Re:Well it sounds better than (Score:5, Interesting)
According to a recent study that I'm too lazy to google for (and is only a single study, so it's not proof of anything), fish excrement contains a significant amount of calcium carbonate.
If this CaCO3 sinks to the bottom before it dissolves, it would sequester the carbon. If, however, it dissolves before it sinks, it releases the carbon right back into the water. The fate of the fish excrement was beyond the scope of the study.
So a significant amount of carbon may or may not be sequestered by the fish that prey on the plankton that capture the carbon, while a significant amount is caught up in the biomass of the fish.
However, with rampant overfishing, including use of illegal catch-em-all nets in "protected" areas, which is just about impossible to police, all of the carbon that becomes part of fish biomass will end up back in the atmosphere after passing through someone's digestive system.
But, if somehow fishermen around the world can be convinced to use iron fertilization as part of a comprehensive aquaculture system, and actually increase the global fish biomass...
Nah, you'll never get enough people cooperating to make that happen.
Re:Well it sounds better than (Score:3, Interesting)
Do whales evaporate when they die? I am failing to identify why a whale dying and a plankton dying would yield a different result regarding their sequestered carbon...?
Re:Well it sounds better than (Score:3, Interesting)
It's less than clear that carbon on the ocean's floor is just removed from the system. We know crabs eat sunk dead whales, and we know we have a lot of knowledge gaps about deep ocean-floor ecology (heck, we only found out about thermal vent ecologies twenty years ago.)
So, we try the next experiment: seed iron and fine silica - maybe that works in getting the diatoms crunchy enough that they survive the sink to the floor.
Re:This experiment was NOT a failure! (Score:2, Interesting)
Honest question here:
How does the amount carbon sequestered by this process compare to the carbon released by mining/processing the iron and by the ships travelling across the ocean spreading the iron? That seems like a problem.

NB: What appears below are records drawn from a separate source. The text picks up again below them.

Computed values

Formula  Symmetry  Theory  Fermi-level density of states [per eV per atom]
La3Ge4  Immm  r2SCAN  0.48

Calculated properties

## InSe in P63mc
DFT (PBEsol) results
formation energy: -0.28 eV per atom
measured: InSe (phase not stated): formation enthalpy -118 kJ/mol, or -0.6115 eV/atom (298.15 K)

Wrong! (Score:3, Interesting)
"This experiment has proved that iron fertilization is not going to work as a carbon storage strategy."
It did no such thing.
If this was done in the middle of the ocean, in deep water, then it might not be such a hot idea.
But what if you do it in CORAL RICH areas? Can the phytoplankton be eaten by corals? If so, then the bulk of the carbon absorbed would be deposited in the form of coral skeletons(calcium carbonate) that persist for millions of years. Sounds like a handy place to store carbon to me.
The idea just needed to be focused in a different way, maybe...
How about feeding captive mollusk beds(clams, mussels, oysters...) with phytoplankton? Eat the good part, then bury the shells. Food AND carbon sequestration.